:: EXERCISE ::
With the line containing "ZnIn2Te4 & I-4" as the start and the line containing "r2SCAN+rVV10 & -0.13 & - \\" as the end, transcribe that span of the entries below exactly, including both.

(Saved entries)
........

When LaPdGa5 (space group No. 123) is calculated with MS1, the formation energy is -0.57 eV per atom. We ran r2SCAN on HfGa5 (space group No. 65) and found that its formation energy is -0.13 eV per atom. When La3ScO6 (space group No. 148) is calculated with PBEsol, the formation energy is -3.50 eV per atom. We ran PET-OMat-S (machine-learned potential) on Mo2NiSi2 (space group No. 127) and found that its formation energy is -0.32 eV per atom. We ran RPA@r²SCAN on AuAs (space group No. 164) and found that its formation energy is 0.14 eV per atom. We ran PET-OMAD-S (machine-learned potential) on InBiSe2 (space group No. 160) and found that its formation energy is -0.35 eV per atom. When Fe3SnAl2 (space group No. 123) is calculated with PBEsol, the formation energy is -0.14 eV per atom. We ran r²SCAN+rVV10 on KSnClI2 (space group P21/m) and found that its formation energy is -1.41 eV per atom. When ZrAuCuSn (space group No. 47) is calculated with SCAN, the formation energy is -0.42 eV per atom. We ran r²SCAN-L on SiSn (space group Cm) (remark: doubtful: it includes the strain energy of another functional's geometry) and found that its formation energy is 0.46 eV per atom. When Pt3Se4Te2 (space group C2/m) is calculated with r²SCAN+D3(BJ), the formation energy is -0.42 eV per atom. When ordered Cd0.5Hg0.5O (space group No. 194) is calculated with MS2, the formation energy is -0.76 eV per atom.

DFT results

trigonal Nb<sub>2</sub>CuS<sub>4</sub> (P3m1, trigonal) was studied in r²SCAN+rVV10, where its volume equals 17.8 Å³/atom.
Within diffusion Monte Carlo on cohesion (with LDA's fixed nodes), hexagonal magnesium boron nitride is found to have a cohesive energy by diffusion Monte Carlo of 4.652 eV per atom.
rhombohedral BiAlCdTe(10-14) (R3m, rhombohedral) was studied in r²SCAN+rVV10, where its surface energy equals 0.58 J/m2.
Within r²SCAN+rVV10, In2Te (P-3m1) is found to have a volume of 30.1 Å³/atom.
Within r²SCAN+U, monoclinic MnAsO<sub>4</sub> (manganese(III) arsenate) (P2<sub>1</sub>/c, monoclinic) is found to have a largest atomic moment of 3.32 μB, a magnetisation of 0.65 T and a lead of parallel spins over the best other order of 3 meV per magnetic atom.
YTa3N6 (P21/m) was studied in DFT-r2SCAN, where its calculated least direct gap equals 0.84 eV and its calculated band gap with spin-orbit coupling equals 0.82 eV.
tetragonal IrZr<sub>2</sub>(112) (I4/mcm, tetragonal) was studied in DFT-r2SCAN, where its surface energy equals 2.02 J/m2.
trigonal LiSbTeO<sub>6</sub> (P-31c, trigonal) was studied in DFT-r2SCAN, where its magnetic moment equals 0.00 μB/atom.
GaTi<sub>3</sub>C<sub>2</sub> MAX phase(20-21) was studied in DFT-r2SCAN, where its surface energy equals 2.23 J/m2.
triclinic Al<sub>12</sub>Fe<sub>7</sub> (P-1, triclinic) was studied in DFT-r2SCAN, where its largest atomic moment equals 2.40 μB, its magnetisation equals 0.00 T, its size of the spin polarisation at Fermi level equals 0.00 % and its lead of parallel spins over the best other order equals -7 meV per magnetic atom.
Within the RPA on formation and cohesion (on r²SCAN's orbitals), sulvanite-type copper tantalum telluride is found to have a cohesive energy by the RPA of 3.68 eV per atom and a formation energy by the RPA of -0.337 eV per atom.
cubic OsReTa<sub>2</sub> (Fm-3m, cubic) was studied in DFT-r2SCAN, where its volume equals 16.0 Å³/atom.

DFT results

With LDA, we obtain for pyrite-type SnO2 in Pa-3 (+0.75% shear strain between [110] and [001]) a calculated electronic band gap of 1.06 eV. Experiment gives unstrained SnO2 (P42/mnm) a band gap of 3.54 eV.

Calculations on Nb$_{8}$Ni$_{3}$Ru in C2/m ((001) plane strained biaxially by -3%, remaining dimensions unchanged) with HSE06 yield a calculated electronic band gap of 0.00 eV.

Computed values

hexagonal trisodium antimonide by LAK => energy of formation -0.51 eV per atom [experiment: formation enthalpy = -200 kJ/mol (298 K, thermochemical tables)]
CaC2-type potassium hyperoxide by HSE06+D3 => spin moment of O 0.30 μB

| crystal | space group | theory | result |
|---|---|---|---|
| monoclinic ZnCdSiF<sub>8</sub> | Cm, monoclinic | DFT-r2SCAN | Zn–neighbour distance averaged over the 6 closest atoms 2.116 Å; Cd–neighbour distance averaged over the 6 closest atoms 2.257 Å |
| monoclinic Ni<sub>3</sub>Al<sub>2</sub>ZnGa | C2/m, monoclinic | DFT-r2SCAN | Zn–neighbour distance averaged over the 6 closest atoms 2.462 Å; Al–neighbour distance averaged over the 6 closest atoms 2.457 Å |
| β-Zn2V2O7 | C2/m | DFT-PBEsol | Zn–neighbour distance averaged over the 6 closest atoms 2.113 Å |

YFeC2 in P4/nmm, #129; rVV10 (remark: without LO-TO splitting); highest Γ-point phonon frequency: 1077 cm-1
Pt3Ni3Mg2 in Pmmm; SevenNet-0 (machine-learned potential) (remark: without LO-TO splitting); highest Γ-point phonon frequency: 323 cm-1
CdScAu in P-62m, #189; GGA-PBEsol (remark: without LO-TO splitting); highest Γ-point phonon frequency: 204 cm-1
LiScO2 in R-3m, #166; rigid-ion Morse (force field) (remark: without LO-TO splitting); highest Γ-point phonon frequency: 959 cm-1
ZnSiPAs in Cc, #9; GGA-PBEsol (remark: without LO-TO splitting); highest Γ-point phonon frequency: 473 cm-1
Fe2Co7Ni3 in Cm, #8; EAM (force field) (remark: without LO-TO splitting); highest Γ-point phonon frequency: 312 cm-1
SrSc2HfO6 in P4/mmm; MACE-MPA-0 (machine-learned potential) (remark: without LO-TO splitting); highest Γ-point phonon frequency: 842 cm-1
MnCo2Al5 in I4/mmm, #139; PET-OMat-S (machine-learned potential) (remark: without LO-TO splitting); highest Γ-point phonon frequency: 422 cm-1
HfZrIr2Co2Pb2 in P-4m2, #115; r²SCAN (remark: doubtful: it relaxed to a cell whose proportions differ from the given one's by over 8%; without LO-TO splitting); highest Γ-point phonon frequency: 195 cm-1
SF6 in Im-3m, #229, at p = 6 GPa; r²SCAN+D3(BJ) (remark: without LO-TO splitting); highest Γ-point phonon frequency: 888 cm-1
MgZnSe2 in P-6m2, +3% uniaxial strain along [0001]; PET-MAD-S 1.6+D3(BJ) (machine-learned potential) (remark: without LO-TO splitting); highest Γ-point phonon frequency: 333 cm-1
Li4UO5 in I4/m, #87, biaxially strained by +2.25% in the (001) plane, cell otherwise fixed; HSE (remark: without LO-TO splitting); highest Γ-point phonon frequency: 749 cm-1
C22F14 in C2/m, #12, at p = 8 GPa; PET-OMAD-S+D3(BJ) (machine-learned potential) (remark: without LO-TO splitting); highest Γ-point phonon frequency: 2293 cm-1
C3H20N4O10 in Fmm2, at 1 GPa; rVV10 (remark: without LO-TO splitting); highest Γ-point phonon frequency: 3390 cm-1
LiSbF6 in Fm-3m, #225; GGA-PBEsol (remark: without LO-TO splitting); highest Γ-point phonon frequency: 654 cm-1
Ag4TeSe5 in I4/m, #87; MACE-MPA-0 (machine-learned potential) (remark: without LO-TO splitting); highest Γ-point phonon frequency: 141 cm-1
Co9ZnGa2 in P4/mmm, #123; PET-OMat-S (machine-learned potential) (remark: without LO-TO splitting); highest Γ-point phonon frequency: 255 cm-1
WTiSe4 in Cmmm; PET-MAD-S 1.6 (machine-learned potential) (remark: without LO-TO splitting); highest Γ-point phonon frequency: 313 cm-1
Ta4Ti5 in I4/mmm, #139; PET-OMAD-S (machine-learned potential) (remark: without LO-TO splitting); highest Γ-point phonon frequency: 218 cm-1
YCo2NiGa4 in R-3m; MACE-MPA-0 (machine-learned potential) (remark: without LO-TO splitting); highest Γ-point phonon frequency: 221 cm-1
ScPd6Sn2 in P-62m, #189; GGA-PBEsol (remark: without LO-TO splitting); highest Γ-point phonon frequency: 257 cm-1
Rb3VSeTe3 in R3m, #160; GGA-PBEsol (remark: without LO-TO splitting); highest Γ-point phonon frequency: 373 cm-1
Mg3Pd4In2 in P-3m1, #164; MACE-MPA-0 (machine-learned potential) (remark: without LO-TO splitting); highest Γ-point phonon frequency: 253 cm-1
PtFe2Ni5 in Cmmm; PET-OMat-S (machine-learned potential) (remark: without LO-TO splitting); highest Γ-point phonon frequency: 266 cm-1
Simulation summary

Crystal & Symmetry & System & Method & Formation energy per atom [eV atom⁻¹] & measured \\
\hline
rubidium perchlorate & P6$_{3}$mc & - & r2SCAN+rVV10 & -0.71 & RbClO4 (Pnma): formation enthalpy -103.87 kcal/mol (298 K) \\
K$_{10}$Cu$_{9}$Hf$_{10}$Se$_{30}$ & Amm2 & ISPIN = 1 & r2SCAN+rVV10 & -1.30 & - \\
InNHF & Pmn2$_{1}$ & - & HSE06+D3 & -1.02 & - \\
ScNb4Se8 & P63/mmc & - & r2SCAN+rVV10 & -1.26 & - \\
Nb2S3 & P63/mmc & - & r2SCAN meta-GGA & -1.29 & - \\
ordered Ba$_{0.5}$Sr$_{0.5}$Ag$_{2}$SiS$_{4}$ & P222 & - & r2SCAN+rVV10 & -1.05 & - \\
alpha-phosphorus heptasulfide & - & - & r2SCAN+rVV10 & -0.22 & formation enthalpy -323.3 kJ/mol (298 K) \\
Y$_{2}$FeB$_{6}$ & Pbam & - & r2SCAN meta-GGA & -0.60 & - \\
Zr$_{8}$Si$_{9}$Te$_{8}$ & P$\bar{4}$m2 & - & r2SCAN+rVV10 & -0.77 & - \\
Mn3Ir5 & Cmmm & - & r2SCAN meta-GGA & -0.33 & - \\
Au$_{4}$Al$_{3}$ & I4/mmm & - & r2SCAN meta-GGA & -0.28 & - \\
Mg$_{3}$W$_{4}$Se$_{4}$S$_{4}$Cl$_{6}$ & P1 & - & r2SCAN+rVV10 & -1.37 & - \\
spinel V$_{3}$O$_{4}$ & - & - & r2SCAN meta-GGA & -2.55 & - \\
ZnIn2Te4 & I-4 & - & DFT (PBEsol) & -0.32 & - \\
BaLa$_{24}$As$_{23}$ & I4/mmm & - & r2SCAN+rVV10 & -1.45 & - \\
magnesium arsenide & I$\bar{4}$2d & - & r2SCAN+rVV10 & -0.75 & Mg3As2 (phase not stated): formation enthalpy -440 kJ/mol (298 K, Knudsen effusion mass spectrometry) \\
WFe42Si13As2 & I4mm & - & r2SCAN meta-GGA & -0.17 & - \\
RbY3Hf2O9 & P21/m & - & r2SCAN+rVV10 & -3.65 & - \\
Hf$_{3}$In$_{2}$C$_{2}$ & P$\bar{3}$m1 & - & r2SCAN meta-GGA & -0.78 & - \\
ordered Hg$_{0.5}$Zn$_{0.5}$Sn$_{0.75}$Ge$_{0.25}$P$_{2}$ & P$\bar{4}$ & - & r2SCAN+rVV10 & -0.13 & - \\
Ba4Cu3O6(O2) & Cmcm & - & r2SCAN meta-GGA & -1.90 & - \\
Ra$_{3}$MgAu$_{5}$ & Pmmn & - & r2SCAN meta-GGA & -0.70 & - \\
LiIn$_{2}$SbTe$_{2}$ & I$\bar{4}$m2 & - & r2SCAN+rVV10 & -0.56 & - \\
LiHg$_{2}$AlO$_{4}$ & Pma2 & - & r2SCAN meta-GGA & -1.60 & - \\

Computed values

ordered Sc<sub>0.25</sub>Ga<sub>0.5</sub>Al<sub>0.25</sub>N (P3m1), -4.5% (0001) biaxial strain by LDA => theoretical direct band gap 2.788 eV
CsNa2BiBr6 (R3) by r2SCANh => theoretical direct band gap 4.571 eV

Calculated properties

When cubic TiFeRuGe (F-43m) is calculated with r2SCAN, the shear modulus μ is 129 GPa and the Young's modulus is 328 GPa.
When rhombohedral TlMn₃GaO₈ (R-3m) is calculated with r2SCAN+rVV10, the shear modulus μ is 34 GPa and the Young's modulus is 88 GPa.
When cubic LiRhAl₂ (Fm-3m) is calculated with PBE, the shear modulus μ is 59 GPa and the Young's modulus is 153 GPa.
When NiMnAl2O6 (R3) is calculated with r2SCAN+U, the shear modulus μ is 135 GPa and the Young's modulus is 339 GPa.
We ran r2SCAN on orthorhombic TiAu₂ (Immm) and found that its shear modulus μ is 49 GPa and its Young's modulus is 135 GPa.
We ran r2SCAN+rVV10 on monoclinic Tl₂HgO₂ (P2₁/c) and found that its shear modulus μ is 11.6 GPa and its Young's modulus is 30.5 GPa.
When orthorhombic Sc₆Co₂Sn (Immm) is calculated with PBE, the shear modulus μ is 38 GPa and the Young's modulus is 98 GPa.
We ran r2SCAN+rVV10 on chalcopyrite AgAlS2 (I-42d) and found that its shear modulus μ is 19 GPa and its Young's modulus is 52 GPa.
When YMn3Al4O12 (Im-3) is calculated with r2SCAN+U, the shear modulus μ is 149 GPa and the Young's modulus is 368 GPa.
When tetragonal DyNi₂Si₂ (I4/mmm) is calculated with PBE, the shear modulus μ is 71 GPa and the Young's modulus is 182 GPa.
When orthorhombic Re₂O₅F (Cmmm) is calculated with r2SCAN, the shear modulus μ is 111.5 GPa and the Young's modulus is 289 GPa.
We ran r2SCAN on tetragonal La₃Ni₂Si₂B₁₂ (I4/mmm) and found that its shear modulus μ is 114.7 GPa and its Young's modulus is 278 GPa.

DFT-PBEsol predicts that Ba₂AgSi [R3m] has a lowest optical-branch frequency at the BZ center (negative for an imaginary mode) of 61.02 cm⁻¹.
Calculated properties

DFT (LDA) predicts that HfRhIn$_5$ (P4/mmm, #123) (at 2 GPa) has a reflectance at 589 nm of 55.62 %, a n at 589 nm of 3.264, an extinction coefficient at 589 nm of 3.352, a n at 193 nm of 0.784 and an extinction coefficient at 193 nm of 2.397.

r²SCAN+rVV10 predicts that MoO$_3$ (Cmcm, #63) (-1.6% biaxial strain in the (100) plane) has a mean atomic volume of 11.9 Å3/atom. Experimentally, unstrained MoO3 (Pnma) has a volume of 12.69 Å³/atom (diffraction).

Calculated properties

Compound & Symmetry & Functional & Remark & Energy of mixing from HfNiSn and HfNiGe in the F-43m structure [meV/atom] \\
\hline
Hf2Ni2SnGe & P-4m2 & LAK & doubtful: it includes the strain energy of another functional's geometry & 31.23 \\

First-principles data

MgPbS2 (space group C2/m, monoclinic); DFT (PBEsol); bulk modulus B_0 65 GPa
VGaRu2 (space group P4/mmm, tetragonal); HSE12s; bulk modulus B_0 276 GPa
Cd3Hg3Se2Te2S2 (space group Cm, monoclinic); PET-OMAD-S (machine-learned potential); bulk modulus B_0 48 GPa
Al5Bi3Se3 (space group Pmm2, orthorhombic); SevenNet-l3i5 (machine-learned potential); bulk modulus B_0 27 GPa
Sr2IrZnC (space group P4/mmm, tetragonal); DFT (PBEsol); bulk modulus B_0 70 GPa
ScNi4Zn (space group F-43m); SevenNet-0 (machine-learned potential); bulk modulus B_0 163 GPa
O3-NaCoO2 (space group R-3m); DFT (PBEsol); bulk modulus B_0 152 GPa
CdGaAsS (space group R3m); PET-MAD-S 1.6 (machine-learned potential); bulk modulus B_0 61 GPa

Calculated properties

1. thermally driven ALD of CoSi2 on (111)-oriented, Si-terminated CoSi2 with the pulse sequence Co(MeNC(Me)NMe)2 → Si2H6, doses: 10 Pa for 2 s then 100 Pa for 10 s, with 5 s purges, Me-amd: N,N'-dimethylacetamidinate: a mean-field microkinetic model on rev-vdW-DF2 (worse than guessing on published processes) (remark: this model missed its lab check; growth from the precursor alone may be false; the precursor already loosens a ligand as it lands; the model has no sink for the precursor's carbon, so any that stays limits growth; self-limited growth, with solid C favoured; the amount may depend on the film's assumed reach) net growth per cycle (GPC) of Co at 200 °C 16 atoms/nm², net growth per cycle (GPC) of Si at 200 °C 32 atoms/nm²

{"formula": "As1 I1 Mg2", "sg": "#160", "case": "under biaxial strain of +3% in the (0001) plane", "xc": "PET-OMAD-S (machine-learned potential)", "atomic volume [Å^3/atom]": 32.4}
{"formula": "ScTaO4", "sg": "P21", "case": "on the lattice of YTaO4", "xc": "hybrid DFT (HSE06)", "calculated minimum direct energy gap [eV]": 4.904}
{"formula": "ordered In₀.₅Al₀.₅N", "sg": "#160", "xc": "PBE+D3", "effective mass of electrons [m0]": 0.12}
{"formula": "hcp Zn", "sg": "#194", "case": "under uniaxial strain of +2% in the [0001] direction", "xc": "PET-OMat-S (machine-learned potential)", "remark": "doubtful: it relaxed to a cell whose proportions differ from the given one's by over 8%", "energy difference ΔE with respect to the unstrained lattice [meV per atom]": 0.229, "longitudinal stress in uniaxial tension (+) or compression (−) [GPa]": 0.254}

- CsPb2BiO6 (C2/m): r²SCAN volume 22.3 Å³/atom
- Li2SrCu2P2 (P63/mmc): HSE06 volume 16.6 Å³/atom
- KSr2Bi6 (Cmcm): r²SCAN volume 34.8 Å³/atom
- AcFe5As3 (P21/m): r²SCAN volume 17.2 Å³/atom
- Ca2Bi4O7I2 (Cm): r2SCAN+rVV10 volume 20.5 Å³/atom
- NaSiBO4 (I-4): r²SCAN volume 10.7 Å³/atom; vs experimental value: NaSiBO4 (P63): volume 10.25 Å³/atom (diffraction)
- RhO(OH) (rhodium(III) oxide hydroxide) (P21/m): r²SCAN volume 9.4 Å³/atom
- SrScCl5 (P-1): r²SCAN volume 28.8 Å³/atom
- NbI3 (niobium(III) iodide) (Pmmn): r2SCAN+D4 volume 37.2 Å³/atom
- ZrFe4P2 (P42/mnm): GGA-PBEsol volume 11.6 Å³/atom
- Ca2YNbO6 (P21/c): r²SCAN volume 13.1 Å³/atom
- K2SnBr6 (R3): r2SCAN+rVV10 volume 37.5 Å³/atom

........

:: SOLUTION FOR THIS TASK ::
ZnIn2Te4 & I-4 & - & DFT (PBEsol) & -0.32 & - \\
BaLa$_{24}$As$_{23}$ & I4/mmm & - & r2SCAN+rVV10 & -1.45 & - \\
magnesium arsenide & I$\bar{4}$2d & - & r2SCAN+rVV10 & -0.75 & Mg3As2 (phase not stated): formation enthalpy -440 kJ/mol (298 K, Knudsen effusion mass spectrometry) \\
WFe42Si13As2 & I4mm & - & r2SCAN meta-GGA & -0.17 & - \\
RbY3Hf2O9 & P21/m & - & r2SCAN+rVV10 & -3.65 & - \\
Hf$_{3}$In$_{2}$C$_{2}$ & P$\bar{3}$m1 & - & r2SCAN meta-GGA & -0.78 & - \\
ordered Hg$_{0.5}$Zn$_{0.5}$Sn$_{0.75}$Ge$_{0.25}$P$_{2}$ & P$\bar{4}$ & - & r2SCAN+rVV10 & -0.13 & - \\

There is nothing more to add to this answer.